Text section:
- - - - -
Bottici actually quotes me on this point: “The politics of representation is always the politics of the state. The state is nothing but the policing of representation’s adequacy to the body of what it represents.” But this is not the state as biopower. This is the state as infopower, of which knowledge and power over living things is just a subset. Perhaps it is because I am from the south, but I always thought the state had more interest in minerals than in anything alive.

So, the sovereign state is an imaginal being, both real and unreal. To be an actor within it might take some imagination. Bottici: “Politics, understood as whatever pertains to the polis, to the life in common, is imaginal because we need an image of the public to make it exist, but also because because politics presupposes the capacity to consider the point of view of others and thus to form images of what it must be like to find oneself in their shoes.” (100) To be perceived as legitimate, power has to think, feel and act within an imaginal space.

Thus the types of legitimacy that, according to Weber, political power can have, are things that work in an imaginal register: tradition, faith, rational enactment. “The imaginal is radical because it can make present what is absent in the double sense of creating something new as well as the denying of the facts.” (103) But when is the imaginal a critique and when a prop for oppression? For Castoriadis, the radical capacity here is the capacity to question one’s own images. But the imaginal can also be about the closure of meaning and an appeal to an extra-social source of legitimacy.

Following Castoriadis, one might then argue that “there cannot be true politics without autonomy.” (104) That is, without a grasp of the social as self-making. But even in Castoriadis I don’t think this is the case. His own philosophical mythology requires an origin-story where autonomous politics begins with the Greeks. In any case, it seems dangerous to me even as a myth. This self-making polis excludes the question of oikos, which in the Greek case is a world of slavery, and in our times a world of paid and unpaid labor.

Still, even as myth, ‘the Greeks’ performs a certain critical function as a polis whose standards we don’t meet. Contemporary politics appears as “a sort of hypertrophy of the imaginal” (106) But not in a good way. “This political world that is full of images seems to lack imagination.” (108) On the one hand, too many images, on the other, it isn’t even called government any more, but governance, as if it were a mere technical matter.

I would be a bit wary of assigning the present a unique status as a politics of images. Over the course of a lifetime’s work, T. J. Clark has shown in some detail how French political culture depended on the image, from the French revolution, through the revolutions of 1830, 1848 and the Paris Commune. As I argued in The Spectacle of Disintegration, Debord dated the spectacle from the failure of the proletarian revolution circa 1921, but Clark provides a prehistory to it right through the era of bourgeois revolutions.

I would also want to distinguish between two arguments that Bottici makes. One is that the imaginal as space of possibility went into decline. The other is that it is alive and well, but takes the form of visions of financialization. Here Anna Tsing’s work in Friction about the role of spectacle in Indonesia’s gold mining boom comes to mind. The great visionary works of art of our time are the finely printed prospectuses and Powerpoint decks used to flog some investment scheme or other.
- - - - -
The task:
Answer these from the passage on politics and the imaginal.
(a) Which three types of legitimacy, according to Weber, can political power have?
(b) In which book did the narrator argue that Clark provides a prehistory to Debord's spectacle?
(c) Which country's gold mining boom is mentioned in connection with Anna Tsing's work?
- - - - -
Relaxed structures: AlVO4

In AlVO4, one Al atom in 8 was replaced by Ge or Pb. All runs used one cell of 48 atoms, in which the atoms and the lattice relaxed.

Pb substituting for Al in AlVO4 (F-43m), 1 in 8, spin-polarized, relaxed in r2SCAN:
48
Lattice="-5.4303 5.4354 7.8536 5.4746 5.4381 7.8828 0.0027 10.9077 -0.0241" pbc="T T T"
Al -2.246 13.396 3.602
Al 2.266 8.401 3.662
O -1.012 13.514 4.832
O 1.041 8.14 4.878
O 1.635 14.21 5.33
O -1.64 7.568 5.371
V 0.177 13.697 6.033
V -0.15 7.97 6.08
O -4.306 15.037 6.607
O 4.283 7.021 6.737
O 0.419 12.202 6.805
O -0.313 9.439 6.917
O 0.291 6.739 7.165
O -0.313 14.854 7.176
Pb 5.385 5.503 7.891
Al 0.093 10.85 7.861
Al -0.057 16.273 8.168
O -3.921 10.627 8.481
O 4.192 11.225 8.614
O 1.515 10.51 8.813
O -1.248 11.244 8.91
O 3.912 15.194 8.969
O -4.106 6.605 9.135
O -1.495 16.575 9.107
O 1.281 16.019 9.26
V 2.963 10.721 9.675
V -2.766 11.057 9.65
V 2.763 15.809 10.066
V -2.866 16.845 10.072
O 3.417 9.24 10.373
O -3.228 12.53 10.357
O 3.351 17.309 10.632
O -3.433 15.361 10.7
O -2.661 9.849 10.843
O 2.723 11.886 10.89
O 2.573 14.704 11.348
O -2.492 17.941 11.319
Al -2.474 8.623 12.072
Al 2.527 13.127 12.101
O -1.578 13.866 12.249
O 1.649 18.949 12.226
O 0.994 12.946 12.928
O -0.959 19.748 12.902
V -0.474 13.593 13.516
V 0.556 19.233 13.499
O -0.178 15.044 14.349
O 0.371 17.824 14.429
Al 0.127 16.399 15.405

Pb substituting for Al in AlVO4 (F-43m), 1 in 8, spin-polarized, relaxed in PBEsol:
48
Lattice="-5.5364 5.5391 7.9739 5.5567 5.5373 7.9896 -0.0019 11.0965 -0.0142" pbc="T T T"
Al 2.493 8.608 3.789
Al -2.481 13.57 3.755
O -1.102 13.663 4.833
O 1.116 8.455 4.862
O -1.624 8.086 5.193
O 1.623 14.101 5.194
V -0.136 8.263 5.996
V 0.138 13.85 5.981
O -4.496 15.197 6.736
O 4.485 7.126 6.842
O 0.244 12.445 6.927
O 0.162 6.892 6.954
O -0.204 9.632 6.995
O -0.202 15.173 6.99
Pb 5.514 5.566 7.987
Al -5.501 11.134 7.953
Al 0.047 11.059 7.976
Al -0.045 16.603 7.994
O -4.071 10.931 8.948
O 1.479 10.853 8.96
O -1.332 11.302 9.023
O 4.207 11.286 9.034
O -1.476 16.814 8.98
O 3.973 15.581 9.103
O 1.333 16.44 9.061
O -4.1 6.593 9.221
V 2.835 10.945 9.976
V -2.743 11.228 9.964
V 2.696 16.195 10.05
V -2.767 17.065 10.06
O 3.196 17.679 10.729
O 3.04 9.455 10.766
O -2.956 12.714 10.759
O -3.223 15.579 10.762
O -2.595 9.974 11.103
O 2.6 12.181 11.119
O -2.338 18.205 11.248
O 2.352 15.048 11.26
Al -2.474 8.598 12.181
Al 2.491 13.566 12.189
O -1.557 14.316 12.679
O 1.588 18.987 12.67
O 1.062 13.429 13.202
O -1.045 19.842 13.172
V -0.415 13.942 13.885
V 0.449 19.396 13.866
O -0.15 15.29 14.888
O 0.219 18.099 14.942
- - - - -
Result below:
(a) Tradition, faith and rational enactment.
(b) The Spectacle of Disintegration.
(c) Indonesia's.